Sources confirmed Monday that the Raiders have agreed to terms with 60-year-old Joe DeCamillis as their new special teams coordinator. If the name sounds familiar to the AFC West faithful, it should. DeCamillis didn’t just win Super Bowl 50 with Klint’s dad, Gary Kubiak, in Denver; he’s practically extended family.
The “Family Business” Approach
Klint Kubiak, fresh off a Super Bowl run as the Seahawks’ offensive coordinator, is walking into a buzzsaw in Las Vegas. The roster is young, the division is brutal, and the expectations are immediate. He needs soldiers he can trust. DeCamillis fits that bill perfectly.
This isn’t just a “buddy hire.” DeCamillis is a mechanic for broken units. He spent the last two seasons at South Carolina and 2023 at Texas, but his NFL résumé is ironclad. He owns two rings—one with the Broncos (2015) and one with the Rams (2021). He’s seen the mountaintop.
The connection runs even deeper than the Kubiaks. DeCamillis is married to Dana Reeves, the daughter of legendary Broncos head coach Dan Reeves. He even served as Denver’s interim head coach for one game in October 2016—a gritty 21-13 loss to the Chargers—when Gary Kubiak was sidelined with an illness.

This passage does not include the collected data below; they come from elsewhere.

Relaxed crystal structures

Mn8Al3B6 (Cmmm), relaxed in r2SCAN:
{"group": "Cmmm", "cell": {"a": 2.922, "b": 39.37, "c": 2.983}, "sites": [["Al", "2a", 0, 0, 0], ["Al", "4i", 0, 0.0827, 0], ["Mn", "4j", 0, 0.4585, 0.5], ["Mn", "4j", 0, 0.3758, 0.5], ["Mn", "4j", 0, 0.1808, 0.5], ["Mn", "4i", 0, 0.278, 0], ["B", "4i", 0, 0.1399, 0], ["B", "4i", 0, 0.3343, 0], ["B", "4j", 0, 0.2366, 0.5]]}

Mn8Al3B6 (Cmmm), no spin, relaxed in r2SCAN:
{"group": "Cmmm", "cell": {"a": 2.878, "b": 38.061, "c": 2.836}, "sites": [["Al", "2a", 0, 0, 0], ["Al", "4i", 0, 0.075, 0], ["Mn", "4j", 0, 0.4622, 0.5], ["Mn", "4j", 0, 0.3806, 0.5], ["Mn", "4j", 0, 0.1768, 0.5], ["Mn", "4i", 0, 0.2783, 0], ["B", "4i", 0, 0.1352, 0], ["B", "4i", 0, 0.3377, 0], ["B", "4j", 0, 0.2359, 0.5]]}

Cr8Al3B6 (Cmmm), relaxed in r2SCAN:
{"group": "Cmmm", "cell": {"a": 2.93, "b": 39.582, "c": 2.936}, "sites": [["Al", "2a", 0, 0, 0], ["Al", "4i", 0, 0.0826, 0], ["Cr", "4j", 0, 0.4588, 0.5], ["Cr", "4j", 0, 0.3768, 0.5], ["Cr", "4j", 0, 0.1803, 0.5], ["Cr", "4i", 0, 0.2785, 0], ["B", "4i", 0, 0.1396, 0], ["B", "4i", 0, 0.3356, 0], ["B", "4j", 0, 0.2373, 0.5]]}

Fe8Al3B6 (Cmmm), relaxed in r2SCAN:
{"group": "Cmmm", "cell": {"a": 2.903, "b": 38.986, "c": 2.843}, "sites": [["Al", "2a", 0, 0, 0], ["Al", "4i", 0, 0.0804, 0], ["Fe", "4j", 0, 0.4592, 0.5], ["Fe", "4j", 0, 0.3767, 0.5], ["Fe", "4j", 0, 0.1806, 0.5], ["Fe", "4i", 0, 0.2788, 0], ["B", "4i", 0, 0.1387, 0], ["B", "4i", 0, 0.3358, 0], ["B", "4j", 0, 0.237, 0.5]]}

Mn8Be3B6 (Cmmm), relaxed in r2SCAN:
{"group": "Cmmm", "cell": {"a": 2.914, "b": 35.836, "c": 2.927}, "sites": [["Be", "2a", 0, 0, 0], ["Be", "4i", 0, 0.0733, 0], ["Mn", "4j", 0, 0.4638, 0.5], ["Mn", "4j", 0, 0.3898, 0.5], ["Mn", "4j", 0, 0.1738, 0.5], ["Mn", "4i", 0, 0.281, 0], ["B", "4i", 0, 0.1292, 0], ["B", "4i", 0, 0.3424, 0], ["B", "4j", 0, 0.2354, 0.5]]}

Co8Al3B6 (Cmmm), relaxed in r2SCAN:
{"group": "Cmmm", "cell": {"a": 2.976, "b": 36.267, "c": 2.816}, "sites": [["Al", "2a", 0, 0, 0], ["Al", "4i", 0, 0.0762, 0], ["Co", "4j", 0, 0.4608, 0.5], ["Co", "4j", 0, 0.3788, 0.5], ["Co", "4j", 0, 0.1783, 0.5], ["Co", "4i", 0, 0.2776, 0], ["B", "4i", 0, 0.1378, 0], ["B", "4i", 0, 0.3346, 0], ["B", "4j", 0, 0.2355, 0.5]]}

Co8Be3B6 (Cmmm), no spin, relaxed in r2SCAN:
{"group": "Cmmm", "cell": {"a": 2.923, "b": 34.11, "c": 2.727}, "sites": [["Be", "2a", 0, 0, 0], ["Be", "4i", 0, 0.0677, 0], ["Co", "4j", 0, 0.4645, 0.5], ["Co", "4j", 0, 0.3898, 0.5], ["Co", "4j", 0, 0.1723, 0.5], ["Co", "4i", 0, 0.28, 0], ["B", "4i", 0, 0.1276, 0], ["B", "4i", 0, 0.3419, 0], ["B", "4j", 0, 0.2342, 0.5]]}

Cr8Al3B6 (Cmmm), relaxed in r2SCAN:
{"group": "Cmmm", "cell": {"a": 2.911, "b": 38.926, "c": 2.937}, "sites": [["Al", "2a", 0, 0, 0], ["Al", "4j", 0, 0.1799, 0.5], ["Cr", "4j", 0, 0.4608, 0.5], ["Cr", "4i", 0, 0.0783, 0], ["Cr", "4i", 0, 0.3627, 0], ["Cr", "4i", 0, 0.2788, 0], ["B", "4j", 0, 0.4028, 0.5], ["B", "4j", 0, 0.1222, 0.5], ["B", "4j", 0, 0.2375, 0.5]]}

V8Al3B6 (Cmmm), relaxed in r2SCAN:
{"group": "Cmmm", "cell": {"a": 2.961, "b": 40.641, "c": 3.029}, "sites": [["Al", "2a", 0, 0, 0], ["Al", "4i", 0, 0.0826, 0], ["V", "4j", 0, 0.4586, 0.5], ["V", "4j", 0, 0.3774, 0.5], ["V", "4j", 0, 0.1805, 0.5], ["V", "4i", 0, 0.279, 0], ["B", "4i", 0, 0.1395, 0], ["B", "4i", 0, 0.3364, 0], ["B", "4j", 0, 0.2376, 0.5]]}

Relaxed structures: InP

Hydrostatic pressure was applied to InP. The atoms and the lattice relaxed at each pressure.

InP (F-43m), at 2 GPa, relaxed in PBE (VASP):
{"group": "F-43m", "cell": {"a": 5.896}, "sites": [["In", "4a", 0, 0, 0], ["P", "4c", 0.25, 0.25, 0.25]]}

InP (F-43m), at 2 GPa, relaxed in SCAN (VASP):
{"group": "F-43m", "cell": {"a": 5.834}, "sites": [["In", "4a", 0, 0, 0], ["P", "4c", 0.25, 0.25, 0.25]]}

InP (F-43m), at 4 GPa, relaxed in PBE (VASP):
{"group": "F-43m", "cell": {"a": 5.843}, "sites": [["In", "4a", 0, 0, 0], ["P", "4c", 0.25, 0.25, 0.25]]}

InP (F-43m), at 4 GPa, relaxed in SCAN (VASP):
{"group": "F-43m", "cell": {"a": 5.787}, "sites": [["In", "4a", 0, 0, 0], ["P", "4c", 0.25, 0.25, 0.25]]}

InP (F-43m), at 8 GPa, relaxed in PBEsol (Quantum ESPRESSO):
{"group": "F-43m", "cell": {"a": 5.689}, "sites": [["In", "4a", 0, 0, 0], ["P", "4c", 0.25, 0.25, 0.25]]}

InP (F-43m), at 8 GPa, relaxed in PBE (VASP):
{"group": "F-43m", "cell": {"a": 5.753}, "sites": [["In", "4a", 0, 0, 0], ["P", "4c", 0.25, 0.25, 0.25]]}

InP (F-43m), at 8 GPa, relaxed in SCAN (VASP):
{"group": "F-43m", "cell": {"a": 5.707}, "sites": [["In", "4a", 0, 0, 0], ["P", "4c", 0.25, 0.25, 0.25]]}

InP (F-43m), at 8 GPa, relaxed in PBEsol+D3(BJ) (SIESTA):
{"group": "F-43m", "cell": {"a": 5.676}, "sites": [["In", "4a", 0, 0, 0], ["P", "4c", 0.25, 0.25, 0.25]]}

Relaxed surfaces of Pd2Te (Pnma)

Miller indices refer to the conventional cell with roughly a = 8.9 Å, b = 3.9 Å, c = 6.7 Å. A slab's termination, or an adsorbate's site, needn't be the most stable one. Unless it was free, the lattice is the bulk crystal's, which may come from another functional.

A (011) slab (24 Pd and 12 Te atoms), relaxed in RPBE with the first 12 atoms held:
36
Lattice="7.7938 0 0 0 9.0389 0 0 0 23.8711" pbc="T T F"
Pd 5.26 5.19 10.549
Pd 1.363 8.368 10.549
Pd 2.323 5.608 11.114
Pd 6.22 7.95 11.114
Te 7.537 5.759 11.89
Te 3.641 7.799 11.89
Te 7.692 1.24 11.981
Te 3.795 3.28 11.981
Pd 5.112 1.089 12.757
Pd 1.215 3.431 12.757
Pd 2.175 0.671 13.323
Pd 6.072 3.849 13.323
Pd 4.34 5.523 7.805
Pd 0.443 8.035 7.805
Pd 7.1 5.448 8.133
Pd 3.203 8.111 8.133
Te 1.786 1.281 8.419
Te 5.683 3.238 8.419
Te 1.848 5.803 8.433
Te 5.745 7.755 8.433
Pd 7.017 1.091 9.361
Pd 3.12 3.429 9.361
Pd 4.007 0.851 10.182
Pd 0.111 3.669 10.182
Pd 3.428 5.37 13.689
Pd 7.325 8.188 13.689
Pd 0.419 5.61 14.51
Pd 4.316 7.948 14.51
Te 5.587 1.284 15.438
Te 1.69 3.236 15.438
Te 5.65 5.801 15.452
Te 1.753 7.757 15.452
Pd 0.335 0.928 15.738
Pd 4.232 3.591 15.738
Pd 3.095 1.004 16.066
Pd 6.992 3.516 16.066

“Joe is a grinder. He’s got that old-school toughness but understands the modern athlete. We aren’t looking for friends; we’re looking for fixers. And Joe fixes things.”
— Raiders Front Office Source
Mission Impossible: The AFC West Gauntlet
Let’s be real: DeCamillis has his work cut out for him. The AFC West is a shark tank. The Denver Broncos are monsters right now, returning nearly every starter from a squad that went 14-3 and snatched the AFC’s No. 1 seed in 2025. The Chargers clawed into the playoffs despite their infirmary list being longer than their roster.
And then there’s Kansas City. Sure, the Chiefs stumbled to 6-10 last year, but counting out a team with three rings since 2020 is foolish. They will reload. They always do.
The Silver Lining?
The Raiders hold the golden ticket: the No. 1 overall pick in the 2026 NFL Draft. The league-wide consensus screams Fernando Mendoza. The Heisman-winning quarterback has the arm to pair with All-Pro tight end Brock Bowers and sophomore running back Ashton Jeanty, who flashed brilliance as the No. 5 pick last year.
If Kubiak and DeCamillis can stabilize the third phase of the game, and Mendoza is the real deal, Vegas might finally have a hand worth playing. But in this division? They better learn to bluff fast.